If you want to engage your chief executive, drop the risk talk and focus on what they care about most: making effective decisions, says former chief executive, risk manager and author, Julian Talbot

Risk managers must frame the risk conversation to make it relevant to chief executives says, author Julian Talbot.

“You could build a fabulous risk management framework but unless you can get people to care about it, it’s just nothing,” says Julian Talbot, a former chief executive, risk manager and author.

He was delivering a workshop at the inaugural Risk Awareness Week 2019 on the chief executive’s perspective of risk management, while also providing his experience as a risk manager,

He said that chief executives don’t care about risk management frameworks. Indeed, when he became a chief executive himself, he admits that he “didn’t really care about risk management”, despite being an advocate for risk management.

He argues that instead of thinking about risk tools, risk managers need to focus on what it is that a chief executive cares about – decision making and changing culture.

With that in mind, he says that risk managers need to ask themselves whether the frameworks they are creating empower people in an organisation to make better decisions.

He explained: “The job of a chief executive is mostly making decisions, making a lot of decisions, making them frequently and hopefully making more good decisions than bad ones.

“What I cared about probably more than anything else was the culture and the systems and having people that I could trust so that I had the right information. I cared about strategic risks, the things that could bite us in the long run.”

He suggests starting meetings with a rundown of risks but focusing on how they affect the operational objectives of the business.

“If you’re a risk manager and you want to get some traction with your chief executive, then the first thing you need to understand is what they care about – that’s setting the context of this discussion that you are having,” he says.

“You need to focus on objectives, because that’s what the chief executive focuses on. What are the high-level organisational objectives and how does risk management support that? Does risk management give the chief executive or the team leaders and staff that manage the risks tools what they need to make better decisions?”

Whether dealing with the board or chief executives, risk managers need to speak their language and present information in a way that doesn’t necessarily look like a risk framework, he advises.

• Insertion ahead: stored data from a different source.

First-principles data

Task: estimate the strained cells' stresses (r²SCAN+rVV10) result for Au3AsS3 (space group R3c) (temperature: 600, bands: hse06, carriers: electrons, doping: 19).
Answer: longitudinal elastic constant supplied to AMSET 58 GPa

Q: What does strained cells' stresses (r²SCAN+rVV10) give for Al$_2$Ag$_2$Te$_3$S (space group C2)?
A: The longitudinal elastic constant supplied to AMSET is 75 GPa.

Task: estimate the strained cells' stresses (r²SCAN) result for Ga$_2$MgSiAs$_4$ (space group I$\bar{4}$2m).
Answer: longitudinal elastic constant supplied to AMSET 121 GPa

Q: What does strained cells' stresses (r²SCAN+rVV10) give for IrBiSe$_3$ (space group Pnma) (temperature: 600, bands: hse06, carriers: electrons, doping: 19)?
A: The longitudinal elastic constant supplied to AMSET is 102 GPa.

Q: What does strained cells' stresses (r²SCAN+rVV10) give for NaAgIn2Se4 (space group P2/c)?
A: The longitudinal elastic constant supplied to AMSET is 95 GPa.

Task: estimate the strained cells' stresses (r²SCAN+rVV10) result for SnGeTe2 (space group R3m) (temperature: 300, bands: hse06, carriers: holes, doping: 19).
Answer: longitudinal elastic constant supplied to AMSET 68 GPa

Q: What does DFT-r2SCAN give for Cu$_3$TaPo$_4$ (space group P$\bar{4}$3m) (temperature: 900, carriers: electrons, doping: 19)?
A: The longitudinal elastic constant supplied to AMSET is 58 GPa.

Q: What does strained cells' stresses (r²SCAN+rVV10) give for LaCo4Sn3Sb9 (space group R3) (temperature: 600, bands: hse06, carriers: electrons, doping: 19)?
A: The longitudinal elastic constant supplied to AMSET is 186 GPa.

Q: What does strained cells' stresses (r²SCAN) give for LaAsS (space group Pnma) (temperature: 900, bands: hse06, carriers: electrons, doping: 19)?
A: The longitudinal elastic constant supplied to AMSET is 130 GPa.

Q: What does strained cells' stresses (r²SCAN+rVV10) give for Ce$_2$BaRaAs$_4$ (space group Imma) (temperature: 600, bands: hse06, carriers: holes, doping: 19)?
A: The longitudinal elastic constant supplied to AMSET is 99 GPa.

Q: What does strained cells' stresses (r²SCAN+rVV10) give for As2Te2Se (space group R-3m) (temperature: 600, bands: hse06, carriers: electrons, doping: 19)?
A: The longitudinal elastic constant supplied to AMSET is 67 GPa.

Task: estimate the strained cells' stresses (r²SCAN+rVV10) result for GeSi$_2$ (space group R$\bar{3}$) (temperature: 600, bands: hse06, carriers: electrons, doping: 21).
Answer: longitudinal elastic constant supplied to AMSET 150 GPa

Task: estimate the strained cells' stresses (r²SCAN+rVV10) result for Zn$_3$TeSe$_2$ (space group Cc).
Answer: longitudinal elastic constant supplied to AMSET 99 GPa

Task: estimate the strained cells' stresses (r²SCAN+rVV10) result for KTlIn2TeSe3 (space group C2) (temperature: 600, bands: hse06, carriers: electrons, doping: 19).
Answer: longitudinal elastic constant supplied to AMSET 49 GPa

Q: What does strained cells' stresses (r²SCAN+rVV10) give for InCdAgS$_3$ (space group Cm)?
A: The longitudinal elastic constant supplied to AMSET is 80 GPa.

Q: What does strained cells' stresses (r²SCAN+rVV10) give for InSbSi$_2$Te$_6$ (space group R3) (temperature: 600, bands: hse06, carriers: holes, doping: 19)?
A: The longitudinal elastic constant supplied to AMSET is 45 GPa.

Q: What does strained cells' stresses (r²SCAN) give for Zn3Sb2Se6 (space group I-43m) (temperature: 900, bands: hse06, carriers: electrons, doping: 19)?
A: The longitudinal elastic constant supplied to AMSET is 44 GPa.

Q: What does strained cells' stresses (r²SCAN+rVV10) give for CaPb4Se5 (space group P4/nmm)?
A: The longitudinal elastic constant supplied to AMSET is 95 GPa.

Q: What does strained cells' stresses (r²SCAN) give for NaLaZr2N4 (space group R-3m) (temperature: 300, bands: hse06, carriers: electrons, doping: 19)?
A: The longitudinal elastic constant supplied to AMSET is 223 GPa.

Q: What does strained cells' stresses (r²SCAN+rVV10) give for ScGe$_2$SbTe$_6$ (space group R3) (temperature: 600, bands: hse06, carriers: electrons, doping: 19)?
A: The longitudinal elastic constant supplied to AMSET is 47 GPa.

Q: What does strained cells' stresses (r²SCAN) give for In$_{18}$O$_{19}$ (space group Imm2) (temperature: 900, bands: hse06, carriers: electrons, doping: 19)?
A: The longitudinal elastic constant supplied to AMSET is 124 GPa.

Task: estimate the strained cells' stresses (r²SCAN+U) result for CuTlO (space group P2$_1$/m).
Answer: longitudinal elastic constant supplied to AMSET 33 GPa

Task: estimate the strained cells' stresses (r²SCAN+rVV10) result for GeSiSe$_3$ (space group C2/m).
Answer: longitudinal elastic constant supplied to AMSET 47 GPa

Task: estimate the strained cells' stresses (r²SCAN) result for ScYTe$_2$Se$_2$ (space group P$\bar{1}$) (temperature: 600, bands: hse06, carriers: electrons, doping: 19).
Answer: longitudinal elastic constant supplied to AMSET 74 GPa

His top ten tips for engaging the chief executive are:

  1. Recognise that the world is getting far more complex and more volatile, so risk is becoming more sophisticated and you need to be thinking about it ways that reflect that. There’s no point looking at simple tools like a risk matrix to solve these complex challenges.
  2. Understand behavioural biases – we see risk through our own biases, be a little paranoid about your own blind spots
  3. Don’t let any threat be below your threshold of concern – if comes up in conversation think about it. Not all of them need to go on a risk register, but it’s unwise to ignore them
  4. Define your risk attitude or tolerance – be really explicit so that anyone could pick it up and under what the organisation’s attitude and tolerance is
  5. Analyse root causes – any time something goes wrong don’t wait for it to be a catastrophe or a realised risk, do a detailed root cause analysis of a near miss and you’ll identify vulnerabilities and head them off at the pass
  6. Think long term – especially when it comes to incentives. Incentives drive behaviours so think long term, at least annual bonuses or some long tail with deferred benefits. And don’t invest in short term projects when you can invest in long-term projects.
  7. Be paranoid – greed is good, but paranoia is better. In high risk organisations like air traffic control things even though lots of things can go wrong, they rarely do and one of the reasons is having a healthy sense of paranoia that we are only one step away from disaster.
  8. Interconnectedness – often people work as practitioners but increasingly we are so interconnected.
  9. Don’t forget the white swans and multi-coloured swans.
  10. Train the next generation of risk managers – nurture the high potential people. You can’t be promoted until you’ve found a replacement.